» **Task objective**:
Of the lines in the data below, write out exactly those from the one holding "3. RhCp(CO) adsorbed" through the one holding "Calculations on K5Br7", both included.

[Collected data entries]
Content starts
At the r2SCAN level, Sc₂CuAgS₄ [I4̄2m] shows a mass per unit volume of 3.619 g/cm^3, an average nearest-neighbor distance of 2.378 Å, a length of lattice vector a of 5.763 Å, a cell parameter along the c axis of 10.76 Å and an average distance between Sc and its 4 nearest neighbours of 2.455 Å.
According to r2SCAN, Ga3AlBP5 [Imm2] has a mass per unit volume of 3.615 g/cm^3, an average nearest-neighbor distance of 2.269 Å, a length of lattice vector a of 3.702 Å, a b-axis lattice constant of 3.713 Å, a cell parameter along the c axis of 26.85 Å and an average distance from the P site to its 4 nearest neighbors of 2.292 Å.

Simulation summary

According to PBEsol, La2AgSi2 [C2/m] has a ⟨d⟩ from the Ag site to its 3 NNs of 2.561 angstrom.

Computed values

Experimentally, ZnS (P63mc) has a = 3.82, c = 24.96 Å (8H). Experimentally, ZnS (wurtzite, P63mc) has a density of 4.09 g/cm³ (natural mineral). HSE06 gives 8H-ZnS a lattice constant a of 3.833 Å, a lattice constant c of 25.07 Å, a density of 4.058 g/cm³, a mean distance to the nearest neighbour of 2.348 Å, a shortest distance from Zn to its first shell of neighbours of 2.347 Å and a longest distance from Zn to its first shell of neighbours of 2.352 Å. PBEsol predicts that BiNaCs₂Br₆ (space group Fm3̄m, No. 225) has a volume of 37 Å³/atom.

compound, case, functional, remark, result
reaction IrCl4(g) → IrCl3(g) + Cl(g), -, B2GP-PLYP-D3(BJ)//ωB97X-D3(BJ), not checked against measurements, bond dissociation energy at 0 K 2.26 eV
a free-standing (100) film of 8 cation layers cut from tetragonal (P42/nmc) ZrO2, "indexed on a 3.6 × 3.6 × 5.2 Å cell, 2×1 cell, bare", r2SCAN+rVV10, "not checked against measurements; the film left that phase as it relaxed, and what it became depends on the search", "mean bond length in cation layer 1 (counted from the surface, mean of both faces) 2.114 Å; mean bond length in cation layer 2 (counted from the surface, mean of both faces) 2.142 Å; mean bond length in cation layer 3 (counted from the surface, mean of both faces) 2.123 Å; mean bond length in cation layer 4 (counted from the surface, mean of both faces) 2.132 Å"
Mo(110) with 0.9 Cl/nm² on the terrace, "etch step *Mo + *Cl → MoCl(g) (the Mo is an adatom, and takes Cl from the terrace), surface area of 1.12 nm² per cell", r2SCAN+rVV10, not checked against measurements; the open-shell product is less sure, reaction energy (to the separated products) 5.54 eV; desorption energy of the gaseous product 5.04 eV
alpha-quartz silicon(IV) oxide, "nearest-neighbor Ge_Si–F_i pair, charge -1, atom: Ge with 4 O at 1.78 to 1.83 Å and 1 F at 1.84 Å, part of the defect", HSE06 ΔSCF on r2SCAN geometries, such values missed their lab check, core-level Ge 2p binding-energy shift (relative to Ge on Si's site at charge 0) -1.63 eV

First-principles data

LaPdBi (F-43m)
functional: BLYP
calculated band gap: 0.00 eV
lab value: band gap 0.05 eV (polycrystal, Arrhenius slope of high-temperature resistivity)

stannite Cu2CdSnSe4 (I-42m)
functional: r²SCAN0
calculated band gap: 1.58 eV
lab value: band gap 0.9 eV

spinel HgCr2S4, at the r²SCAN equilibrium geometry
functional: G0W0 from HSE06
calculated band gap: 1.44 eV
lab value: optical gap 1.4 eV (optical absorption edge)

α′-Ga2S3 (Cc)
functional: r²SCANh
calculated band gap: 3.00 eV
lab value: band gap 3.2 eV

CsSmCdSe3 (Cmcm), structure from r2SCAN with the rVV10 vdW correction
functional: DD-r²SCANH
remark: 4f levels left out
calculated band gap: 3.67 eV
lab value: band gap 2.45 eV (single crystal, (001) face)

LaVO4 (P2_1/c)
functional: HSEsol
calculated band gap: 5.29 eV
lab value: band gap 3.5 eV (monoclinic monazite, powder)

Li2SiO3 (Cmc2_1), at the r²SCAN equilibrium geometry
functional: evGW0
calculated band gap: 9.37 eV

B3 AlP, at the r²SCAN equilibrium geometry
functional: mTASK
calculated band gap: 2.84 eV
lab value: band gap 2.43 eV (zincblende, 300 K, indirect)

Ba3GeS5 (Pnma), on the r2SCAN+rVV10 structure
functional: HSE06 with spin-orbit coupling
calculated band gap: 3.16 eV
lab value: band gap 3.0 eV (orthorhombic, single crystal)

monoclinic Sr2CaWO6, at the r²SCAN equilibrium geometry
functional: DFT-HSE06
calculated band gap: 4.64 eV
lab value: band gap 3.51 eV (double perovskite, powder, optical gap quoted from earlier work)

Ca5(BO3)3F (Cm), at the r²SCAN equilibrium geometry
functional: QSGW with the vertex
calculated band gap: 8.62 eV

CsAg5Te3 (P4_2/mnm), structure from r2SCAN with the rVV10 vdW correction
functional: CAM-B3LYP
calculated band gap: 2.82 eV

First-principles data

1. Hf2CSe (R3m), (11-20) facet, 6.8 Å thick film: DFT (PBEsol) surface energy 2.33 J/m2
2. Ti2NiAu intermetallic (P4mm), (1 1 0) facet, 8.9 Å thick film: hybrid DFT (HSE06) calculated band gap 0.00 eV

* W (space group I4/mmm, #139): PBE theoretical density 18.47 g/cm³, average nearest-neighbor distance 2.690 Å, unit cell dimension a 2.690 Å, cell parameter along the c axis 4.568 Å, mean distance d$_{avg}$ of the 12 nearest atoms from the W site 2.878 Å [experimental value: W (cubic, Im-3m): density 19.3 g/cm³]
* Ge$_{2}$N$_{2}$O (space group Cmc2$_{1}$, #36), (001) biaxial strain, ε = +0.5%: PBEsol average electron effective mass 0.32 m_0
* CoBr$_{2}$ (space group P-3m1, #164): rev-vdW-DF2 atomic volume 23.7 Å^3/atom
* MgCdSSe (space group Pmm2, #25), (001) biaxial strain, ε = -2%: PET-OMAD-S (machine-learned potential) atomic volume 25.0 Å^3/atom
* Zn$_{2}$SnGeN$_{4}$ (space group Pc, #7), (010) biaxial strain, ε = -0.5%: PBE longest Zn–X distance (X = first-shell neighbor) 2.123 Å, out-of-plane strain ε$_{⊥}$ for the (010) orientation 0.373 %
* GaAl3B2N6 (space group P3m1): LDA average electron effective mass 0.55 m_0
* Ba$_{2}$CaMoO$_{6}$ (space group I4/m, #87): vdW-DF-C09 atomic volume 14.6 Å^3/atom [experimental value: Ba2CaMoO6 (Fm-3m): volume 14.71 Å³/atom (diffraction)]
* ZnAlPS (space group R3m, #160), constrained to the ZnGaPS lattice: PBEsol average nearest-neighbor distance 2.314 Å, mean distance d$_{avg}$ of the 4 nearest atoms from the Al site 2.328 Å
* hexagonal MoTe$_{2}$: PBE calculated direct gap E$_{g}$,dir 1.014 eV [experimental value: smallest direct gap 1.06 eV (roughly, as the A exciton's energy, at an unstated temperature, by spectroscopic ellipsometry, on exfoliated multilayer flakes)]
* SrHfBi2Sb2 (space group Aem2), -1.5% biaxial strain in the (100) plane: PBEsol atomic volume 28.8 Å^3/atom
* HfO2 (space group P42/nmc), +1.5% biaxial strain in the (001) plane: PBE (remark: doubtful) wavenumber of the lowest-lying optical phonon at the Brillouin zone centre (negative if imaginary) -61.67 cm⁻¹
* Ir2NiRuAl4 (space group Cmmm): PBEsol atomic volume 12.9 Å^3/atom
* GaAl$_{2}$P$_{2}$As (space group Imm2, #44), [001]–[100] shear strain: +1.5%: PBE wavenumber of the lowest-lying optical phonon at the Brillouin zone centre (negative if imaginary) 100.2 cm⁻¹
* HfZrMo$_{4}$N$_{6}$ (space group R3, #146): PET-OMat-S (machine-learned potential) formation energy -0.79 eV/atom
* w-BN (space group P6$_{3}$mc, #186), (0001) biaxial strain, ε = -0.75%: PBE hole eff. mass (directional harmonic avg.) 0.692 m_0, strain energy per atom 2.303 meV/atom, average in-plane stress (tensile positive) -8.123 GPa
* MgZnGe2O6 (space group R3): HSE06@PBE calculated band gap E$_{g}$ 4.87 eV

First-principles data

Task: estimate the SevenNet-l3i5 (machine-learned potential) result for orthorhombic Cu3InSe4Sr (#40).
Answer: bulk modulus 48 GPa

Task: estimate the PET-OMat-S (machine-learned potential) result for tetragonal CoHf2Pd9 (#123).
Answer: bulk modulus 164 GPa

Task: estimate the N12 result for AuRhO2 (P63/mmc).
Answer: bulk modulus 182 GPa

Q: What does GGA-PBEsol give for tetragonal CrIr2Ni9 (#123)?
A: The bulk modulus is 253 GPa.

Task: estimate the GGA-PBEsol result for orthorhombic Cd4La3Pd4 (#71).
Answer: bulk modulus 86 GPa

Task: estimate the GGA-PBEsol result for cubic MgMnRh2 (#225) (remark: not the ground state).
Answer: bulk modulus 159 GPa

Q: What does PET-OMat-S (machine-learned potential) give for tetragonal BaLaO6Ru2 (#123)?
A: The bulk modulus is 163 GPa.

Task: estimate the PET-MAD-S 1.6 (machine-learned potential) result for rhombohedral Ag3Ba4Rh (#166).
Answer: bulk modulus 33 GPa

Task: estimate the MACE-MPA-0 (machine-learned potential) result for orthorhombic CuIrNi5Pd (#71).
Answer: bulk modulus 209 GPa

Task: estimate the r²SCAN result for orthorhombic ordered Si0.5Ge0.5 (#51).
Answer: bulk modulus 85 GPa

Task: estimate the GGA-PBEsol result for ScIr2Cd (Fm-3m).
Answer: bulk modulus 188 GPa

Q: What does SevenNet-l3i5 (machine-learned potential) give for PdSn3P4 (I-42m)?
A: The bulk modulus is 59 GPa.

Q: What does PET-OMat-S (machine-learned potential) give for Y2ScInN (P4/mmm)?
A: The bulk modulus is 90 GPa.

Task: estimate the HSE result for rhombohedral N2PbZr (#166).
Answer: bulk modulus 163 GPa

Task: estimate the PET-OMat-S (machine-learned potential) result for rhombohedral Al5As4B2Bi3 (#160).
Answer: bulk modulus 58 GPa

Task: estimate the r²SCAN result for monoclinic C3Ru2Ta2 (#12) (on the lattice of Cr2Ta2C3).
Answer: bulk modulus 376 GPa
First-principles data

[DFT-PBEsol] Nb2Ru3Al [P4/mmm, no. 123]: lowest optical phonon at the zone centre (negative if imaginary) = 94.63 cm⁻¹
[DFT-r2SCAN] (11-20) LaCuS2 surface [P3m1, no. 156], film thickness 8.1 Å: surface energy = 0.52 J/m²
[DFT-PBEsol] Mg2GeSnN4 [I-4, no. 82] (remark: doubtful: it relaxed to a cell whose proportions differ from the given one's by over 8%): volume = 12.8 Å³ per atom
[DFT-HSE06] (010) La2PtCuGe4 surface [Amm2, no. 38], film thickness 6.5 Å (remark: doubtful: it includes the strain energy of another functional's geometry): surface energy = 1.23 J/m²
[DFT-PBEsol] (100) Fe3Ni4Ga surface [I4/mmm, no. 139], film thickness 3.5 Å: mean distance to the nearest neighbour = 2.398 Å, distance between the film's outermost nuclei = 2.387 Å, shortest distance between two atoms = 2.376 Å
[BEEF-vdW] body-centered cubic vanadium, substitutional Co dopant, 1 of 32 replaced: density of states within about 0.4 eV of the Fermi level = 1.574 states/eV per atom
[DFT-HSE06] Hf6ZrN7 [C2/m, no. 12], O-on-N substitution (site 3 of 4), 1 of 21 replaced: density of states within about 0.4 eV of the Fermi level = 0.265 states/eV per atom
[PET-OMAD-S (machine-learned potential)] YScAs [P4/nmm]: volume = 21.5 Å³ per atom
Content ends
Content starts
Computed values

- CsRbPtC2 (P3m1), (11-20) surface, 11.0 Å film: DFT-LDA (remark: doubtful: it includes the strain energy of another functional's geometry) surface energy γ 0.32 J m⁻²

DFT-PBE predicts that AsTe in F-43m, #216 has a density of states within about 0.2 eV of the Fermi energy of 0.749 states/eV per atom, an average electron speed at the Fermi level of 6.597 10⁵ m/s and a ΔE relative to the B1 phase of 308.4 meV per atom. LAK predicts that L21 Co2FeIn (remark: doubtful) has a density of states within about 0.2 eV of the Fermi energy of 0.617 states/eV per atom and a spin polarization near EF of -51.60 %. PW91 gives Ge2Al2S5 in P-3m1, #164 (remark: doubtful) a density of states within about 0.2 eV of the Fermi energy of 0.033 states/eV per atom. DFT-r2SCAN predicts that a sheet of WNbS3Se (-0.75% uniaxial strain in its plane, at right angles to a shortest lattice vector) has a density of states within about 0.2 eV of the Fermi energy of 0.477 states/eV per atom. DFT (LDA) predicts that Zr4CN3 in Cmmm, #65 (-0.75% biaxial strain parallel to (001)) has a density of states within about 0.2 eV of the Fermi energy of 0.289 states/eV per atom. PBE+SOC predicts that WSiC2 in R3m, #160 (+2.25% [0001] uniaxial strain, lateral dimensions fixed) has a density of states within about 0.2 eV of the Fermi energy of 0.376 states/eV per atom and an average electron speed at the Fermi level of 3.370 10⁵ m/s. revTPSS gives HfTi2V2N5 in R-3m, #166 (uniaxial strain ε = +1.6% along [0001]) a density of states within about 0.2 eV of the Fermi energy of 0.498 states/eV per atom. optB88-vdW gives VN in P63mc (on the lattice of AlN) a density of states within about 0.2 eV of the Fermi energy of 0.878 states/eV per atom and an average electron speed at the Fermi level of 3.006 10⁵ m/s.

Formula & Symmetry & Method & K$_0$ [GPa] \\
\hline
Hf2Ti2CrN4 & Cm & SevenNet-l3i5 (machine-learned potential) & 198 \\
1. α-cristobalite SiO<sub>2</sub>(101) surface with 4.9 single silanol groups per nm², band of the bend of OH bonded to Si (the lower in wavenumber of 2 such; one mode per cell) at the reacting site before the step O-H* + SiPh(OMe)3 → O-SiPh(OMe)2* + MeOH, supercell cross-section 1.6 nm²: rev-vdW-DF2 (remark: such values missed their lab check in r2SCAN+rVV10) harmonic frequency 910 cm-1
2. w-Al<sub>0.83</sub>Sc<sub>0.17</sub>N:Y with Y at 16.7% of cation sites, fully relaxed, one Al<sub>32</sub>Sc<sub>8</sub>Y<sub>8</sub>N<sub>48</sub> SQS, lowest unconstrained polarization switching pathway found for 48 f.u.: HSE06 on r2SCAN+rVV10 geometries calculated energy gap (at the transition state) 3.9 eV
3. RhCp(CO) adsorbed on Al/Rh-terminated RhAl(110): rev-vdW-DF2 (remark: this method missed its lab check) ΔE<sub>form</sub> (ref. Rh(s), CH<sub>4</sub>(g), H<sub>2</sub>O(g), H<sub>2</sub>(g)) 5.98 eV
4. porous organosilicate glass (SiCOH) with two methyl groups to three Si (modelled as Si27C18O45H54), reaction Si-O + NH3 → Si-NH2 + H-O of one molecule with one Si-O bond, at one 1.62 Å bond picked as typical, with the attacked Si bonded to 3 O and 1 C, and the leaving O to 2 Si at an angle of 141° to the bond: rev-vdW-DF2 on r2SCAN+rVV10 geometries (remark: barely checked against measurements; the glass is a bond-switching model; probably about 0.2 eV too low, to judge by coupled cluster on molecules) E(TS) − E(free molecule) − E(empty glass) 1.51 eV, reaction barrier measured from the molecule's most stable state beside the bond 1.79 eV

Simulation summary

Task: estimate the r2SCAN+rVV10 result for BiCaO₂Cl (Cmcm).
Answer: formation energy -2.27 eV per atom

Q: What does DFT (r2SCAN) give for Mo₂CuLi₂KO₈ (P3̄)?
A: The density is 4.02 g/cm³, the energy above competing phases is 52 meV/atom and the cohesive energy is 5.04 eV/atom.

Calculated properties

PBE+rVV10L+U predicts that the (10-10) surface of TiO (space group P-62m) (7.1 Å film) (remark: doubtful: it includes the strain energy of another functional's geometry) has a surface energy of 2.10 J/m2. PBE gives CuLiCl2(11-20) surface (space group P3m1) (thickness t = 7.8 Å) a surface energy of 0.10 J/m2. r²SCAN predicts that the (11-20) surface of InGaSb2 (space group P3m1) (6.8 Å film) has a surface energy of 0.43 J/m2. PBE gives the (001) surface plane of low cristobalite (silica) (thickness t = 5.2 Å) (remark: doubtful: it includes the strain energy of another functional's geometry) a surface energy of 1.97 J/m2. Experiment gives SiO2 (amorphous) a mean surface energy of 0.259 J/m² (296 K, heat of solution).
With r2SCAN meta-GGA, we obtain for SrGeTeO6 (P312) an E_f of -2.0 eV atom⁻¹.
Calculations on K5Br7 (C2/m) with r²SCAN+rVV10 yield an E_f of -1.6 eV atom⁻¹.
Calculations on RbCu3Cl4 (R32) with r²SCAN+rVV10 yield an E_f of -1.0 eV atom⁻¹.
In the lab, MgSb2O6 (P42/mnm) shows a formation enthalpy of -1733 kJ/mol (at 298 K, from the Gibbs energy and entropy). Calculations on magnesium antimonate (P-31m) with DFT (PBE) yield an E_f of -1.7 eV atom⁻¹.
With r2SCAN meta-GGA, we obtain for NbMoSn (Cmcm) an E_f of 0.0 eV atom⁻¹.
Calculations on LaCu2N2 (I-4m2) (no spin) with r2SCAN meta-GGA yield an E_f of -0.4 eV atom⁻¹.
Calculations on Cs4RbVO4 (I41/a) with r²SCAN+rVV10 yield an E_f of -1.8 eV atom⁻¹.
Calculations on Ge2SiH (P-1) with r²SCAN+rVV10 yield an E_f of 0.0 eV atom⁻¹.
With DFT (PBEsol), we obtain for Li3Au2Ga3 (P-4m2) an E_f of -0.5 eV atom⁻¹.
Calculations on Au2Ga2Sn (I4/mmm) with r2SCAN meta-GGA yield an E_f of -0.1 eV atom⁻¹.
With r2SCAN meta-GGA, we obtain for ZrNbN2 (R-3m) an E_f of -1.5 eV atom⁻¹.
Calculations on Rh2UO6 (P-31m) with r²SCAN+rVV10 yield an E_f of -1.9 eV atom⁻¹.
Content ends
Content starts
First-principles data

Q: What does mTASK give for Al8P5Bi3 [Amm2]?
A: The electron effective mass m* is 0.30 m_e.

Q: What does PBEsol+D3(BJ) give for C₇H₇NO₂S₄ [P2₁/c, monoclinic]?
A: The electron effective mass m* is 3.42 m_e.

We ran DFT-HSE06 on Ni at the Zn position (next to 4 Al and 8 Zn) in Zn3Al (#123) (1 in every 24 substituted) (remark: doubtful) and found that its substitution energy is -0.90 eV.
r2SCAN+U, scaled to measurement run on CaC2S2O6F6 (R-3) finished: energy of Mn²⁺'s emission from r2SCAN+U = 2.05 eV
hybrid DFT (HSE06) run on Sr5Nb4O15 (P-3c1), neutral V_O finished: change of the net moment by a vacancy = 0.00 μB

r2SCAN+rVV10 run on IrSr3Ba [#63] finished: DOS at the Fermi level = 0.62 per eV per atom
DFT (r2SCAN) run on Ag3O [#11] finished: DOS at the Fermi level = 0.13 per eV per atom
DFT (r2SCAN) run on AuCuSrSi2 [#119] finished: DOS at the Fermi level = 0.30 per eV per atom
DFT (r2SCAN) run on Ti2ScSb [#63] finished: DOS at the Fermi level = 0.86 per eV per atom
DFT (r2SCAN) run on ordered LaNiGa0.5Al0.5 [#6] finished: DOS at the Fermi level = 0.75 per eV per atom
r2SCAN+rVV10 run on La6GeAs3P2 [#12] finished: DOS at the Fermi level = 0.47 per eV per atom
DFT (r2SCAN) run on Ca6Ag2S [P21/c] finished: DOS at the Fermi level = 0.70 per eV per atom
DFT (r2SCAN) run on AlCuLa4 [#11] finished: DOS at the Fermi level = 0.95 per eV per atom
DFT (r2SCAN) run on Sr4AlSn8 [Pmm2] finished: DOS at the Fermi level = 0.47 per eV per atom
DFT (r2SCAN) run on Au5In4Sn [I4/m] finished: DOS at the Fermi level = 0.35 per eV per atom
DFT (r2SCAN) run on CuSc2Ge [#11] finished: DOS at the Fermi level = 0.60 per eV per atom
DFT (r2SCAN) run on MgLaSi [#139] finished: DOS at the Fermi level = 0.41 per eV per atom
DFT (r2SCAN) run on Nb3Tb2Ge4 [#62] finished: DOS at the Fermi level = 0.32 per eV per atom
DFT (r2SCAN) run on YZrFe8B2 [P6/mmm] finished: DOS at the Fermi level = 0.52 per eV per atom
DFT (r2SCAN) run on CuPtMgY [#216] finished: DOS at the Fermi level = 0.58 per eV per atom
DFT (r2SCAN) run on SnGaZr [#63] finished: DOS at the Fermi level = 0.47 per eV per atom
Content ends
» **Result for this task**:
3. RhCp(CO) adsorbed on Al/Rh-terminated RhAl(110): rev-vdW-DF2 (remark: this method missed its lab check) ΔE<sub>form</sub> (ref. Rh(s), CH<sub>4</sub>(g), H<sub>2</sub>O(g), H<sub>2</sub>(g)) 5.98 eV
4. porous organosilicate glass (SiCOH) with two methyl groups to three Si (modelled as Si27C18O45H54), reaction Si-O + NH3 → Si-NH2 + H-O of one molecule with one Si-O bond, at one 1.62 Å bond picked as typical, with the attacked Si bonded to 3 O and 1 C, and the leaving O to 2 Si at an angle of 141° to the bond: rev-vdW-DF2 on r2SCAN+rVV10 geometries (remark: barely checked against measurements; the glass is a bond-switching model; probably about 0.2 eV too low, to judge by coupled cluster on molecules) E(TS) − E(free molecule) − E(empty glass) 1.51 eV, reaction barrier measured from the molecule's most stable state beside the bond 1.79 eV

Simulation summary

Task: estimate the r2SCAN+rVV10 result for BiCaO₂Cl (Cmcm).
Answer: formation energy -2.27 eV per atom

Q: What does DFT (r2SCAN) give for Mo₂CuLi₂KO₈ (P3̄)?
A: The density is 4.02 g/cm³, the energy above competing phases is 52 meV/atom and the cohesive energy is 5.04 eV/atom.

Calculated properties

PBE+rVV10L+U predicts that the (10-10) surface of TiO (space group P-62m) (7.1 Å film) (remark: doubtful: it includes the strain energy of another functional's geometry) has a surface energy of 2.10 J/m2. PBE gives CuLiCl2(11-20) surface (space group P3m1) (thickness t = 7.8 Å) a surface energy of 0.10 J/m2. r²SCAN predicts that the (11-20) surface of InGaSb2 (space group P3m1) (6.8 Å film) has a surface energy of 0.43 J/m2. PBE gives the (001) surface plane of low cristobalite (silica) (thickness t = 5.2 Å) (remark: doubtful: it includes the strain energy of another functional's geometry) a surface energy of 1.97 J/m2. Experiment gives SiO2 (amorphous) a mean surface energy of 0.259 J/m² (296 K, heat of solution).
With r2SCAN meta-GGA, we obtain for SrGeTeO6 (P312) an E_f of -2.0 eV atom⁻¹.
Calculations on K5Br7 (C2/m) with r²SCAN+rVV10 yield an E_f of -1.6 eV atom⁻¹.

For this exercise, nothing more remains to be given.